Panasonic’s Lumix DMC-GF3 is less than a year old, but has already been replaced by the GF5. How much better is the new 12.1-million-pixel micro four thirds camera? Read the Panasonic Lumix DMC-GF5 review to find out
Noise, resolution and sensitivity
These images show 72ppi (100% on a computer screen) sections of images of a resolution chart, captured using the Panasonic Lumix G X Vario PZ 14-42mm f/3.5-5.6 Power OIS lens. We show the section of the resolution chart where the camera starts to fail to reproduce the lines separately. The higher the number visible in these images, the better the camera’s detail resolution at the specified sensitivity setting.
With its 12.1-million-pixel sensor, the resolution of the Lumix DMC-GF5 just reaches 24 on our test chart, which is to be expected. Luminance noise is visible in shadow areas at ISO 400, but at ISO 800 the noise reduction really kicks in as shadow details take on a smudged appearance, with a slight hint of chroma noise in the form of purple and green ‘bruising’.
That said, noise is fairly well controlled.
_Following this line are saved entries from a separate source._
Computed values

According to BEEF-vdW, Cr_Al in Heusler NbRu₂Al (1 out of 8) has a density of states within about 0.4 eV of the Fermi level of 0.248 states/eV per atom, a spin polarisation near the Fermi level of 41.81 %, a net spin moment of the cell of 2.547 μB and a largest spin moment on one atom of 2.436 μB.

According to PBEsol, the (101̄0) face of CaTaN₂ [R3̄m] (5.4 Å thick film) has a work function of 3.74 eV.

According to r²SCAN, HfFe₄Ge₂ [P4₂/mnm] has a density of states within about 0.4 eV of the Fermi level of 0.661 states/eV per atom, a spin polarisation near the Fermi level of -35.58 % and a largest spin moment on one atom of 2.620 μB.

According to vdW-DF3-opt1, the (100) face of Cu₂SiSe₃ [Cmc2₁] (11.5 Å thick film) has an electron affinity of 4.00 eV.

According to HSE12s, the (110) face of TaSi₂C₃ [Cmc2₁] (14.8 Å thick film) has a work function of 3.40 eV.

According to LDA, TiMoSe₄ [Cm] (remark: doubtful: it includes the strain energy of another functional's geometry) has an energy of formation of -0.81 eV per atom.

At the TASK level, Ca₃Mg₂Ga [Cmmm] shows a computed band gap of 0.00 eV.

According to PBEsol, Zr₃CrO [Cmcm] has a density of states within about 0.4 eV of the Fermi level of 0.929 states/eV per atom, a shear modulus (Hill average) of 75.80 GPa, a Young's modulus (Hill average) of 196.4 GPa, a highest zone-centre vibration of the computed cell of 427.7 cm⁻¹, a Poisson's ratio (Hill average) of 0.296 and a longitudinal speed of sound in a polycrystal of 6.057 km/s.

According to PET-OMat-S (machine-learned potential), Y₆CuSe₃S₂ [C2/m] (remark: without LO-TO splitting) has a top optical phonon of 260 cm⁻¹.

At the MACE-MPA-0 (machine-learned potential) level, ordered LaZn₃Si₀.₅Ge₀.₅ [Amm2] shows a bulk modulus of 75 GPa.

At the PBEsol level, ordered In₀.₅Al₀.₅P₀.₂₅As₀.₇₅ [P3m1] shows an energy of formation of -0.30 eV per atom.

According to PBEsol, Ni substituting for Rh in a sheet of RhAlCl6 (1 in 4) has a substitution energy of 0.81 eV.

At the r²SCAN+SOC level, Lu_Zr (site 2 of 2) in Zr₂Nb₂WC₅ [Cm] (1 out of 6) shows a density of states within about 0.4 eV of the Fermi level of 0.293 states/eV per atom.

According to optB86b-vdW, Zr substituting for V in VSiSb [P4/nmm] (1 in 8) has a density of states within about 0.4 eV of the Fermi level of 0.348 states/eV per atom.

According to rVV10, a two-dimensional crystal of Sr₂TeBr₂ [R3̄m] (layer number N = 1) has an ionization potential of 5.91 eV.

At the HSE06 level, Mo_Si in stannite-type Cu₂HgSiTe₄ (1 out of 5) (remark: doubtful) shows a computed widest gap near the Fermi level of 0.950 eV and a computed gap between filled and empty levels of 0.950 eV.

According to r²SCAN, ordered Al₀.₂₅Ga₀.₇₅O [C2] has an energy of formation of -1.97 eV per atom.

At the r²SCAN+D3(BJ)-ATM level, the (101̄1) face of RaAs₂O₆ [P3̄1m] (10.4 Å thick film) shows an electron affinity of 3.25 eV.

According to mBJ, Hf_Mg in rock-salt MgSe (1 out of 16) (remark: doubtful: the moment doesn't fit the electron count, so bands are partly filled on this k-mesh) has a net spin moment of the cell of 1.775 μB and a largest spin moment on one atom of 0.931 μB.

At the N12 level, V_Pb× (site 3 of 3) in Pb₅SnS₆ [C2/m] (36-atom host supercell, chemical potentials taken from the elemental phases) (remark: doubtful: it includes the strain energy of another functional's geometry) shows a defect formation energy of 1.61 eV.

According to HSE06, Li substituting for Ni in CdNiC2O6 [R-3] (1 in 7) (remark: doubtful: the k-mesh, or the interpolation on it, may be too coarse) has a computed widest gap near the Fermi level of 4.779 eV.

At the MACE-MPA-0 (machine-learned potential) level, Mg2Hf2Pt3 [R-3m] (remark: without LO-TO splitting) shows a top optical phonon of 290 cm⁻¹.

At the r²SCAN+rVV10 level, V_Pt× (site 4 of 5) in MnPt₁₄Pd [P4/mmm] (cell size N_atoms = 32) (remark: doubtful) shows a net spin moment of the cell of 9.667 μB.

According to r²SCAN, Cr_Mo in TaW₆Mo [Cmmm] (1 out of 4) has a density of states within about 0.4 eV of the Fermi level of 0.387 states/eV per atom.

According to r²SCAN+SOC, Cu₄SnPb₇ [P4̄3m] (remark: doubtful) has a density of states within about 0.4 eV of the Fermi level of 0.525 states/eV per atom.

At the PET-OMat-S (machine-learned potential) level, V_Pb× (site 2 of 4) in Pb₇S₅Se₂ [P1̄] (28-atom host supercell, chemical potentials taken from the elemental phases) shows a defect formation energy of 1.90 eV.

According to rMS-RPBEl, Si_Al in ordered In₀.₅Al₀.₅As [P3m1] (1 out of 9) (remark: doubtful) has a substitution energy of 1.88 eV.

According to PET-OMat-S (machine-learned potential), CoCu [R3m] has an elastic constant C44 of 56.54 GPa and a Poisson's ratio (Hill average) of 0.316.

At the HSE06 level, Sb_As (6-fold site) in SrCaZnAs₂ [Cmc2₁] (1 out of 12) shows a substitution energy of 0.50 eV.

According to HSE06, SnGe₂ [I4₁/amd] has a density of states within about 0.4 eV of the Fermi level of 0.032 states/eV per atom.

According to vdW-DF-C09, Mg_In (site 5 of 5) in In₅SnSb₃Te [P1] (1 out of 15) (remark: doubtful: it includes the strain energy of another functional's geometry) has a substitution energy of -0.18 eV.

According to PBEsol, Pt_Cu× in Pt₂CuAl₆ [Immm] (cell size N_atoms = 36) has a density of states within about 0.4 eV of the Fermi level of 0.392 states/eV per atom.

At ISO 6400, the sensor still resolves to around 22 on our chart, although there is a lot of noise reduction and subsequent sharpening taking place. Similarly, shadow areas have a green and purple tint to them. At the maximum ISO 12,800 sensitivity this is worse still and there are signs of banding.
When shooting images with high sensitivities I would strongly advise shooting raw rather than JPEG, as colour noise can be easily controlled and reduced. At lower sensitivities, slightly more detail can be squeezed out of raw files compared to JPEG images, but it makes little difference to the information resolved on our test chart. Instead, images just seem slightly sharper.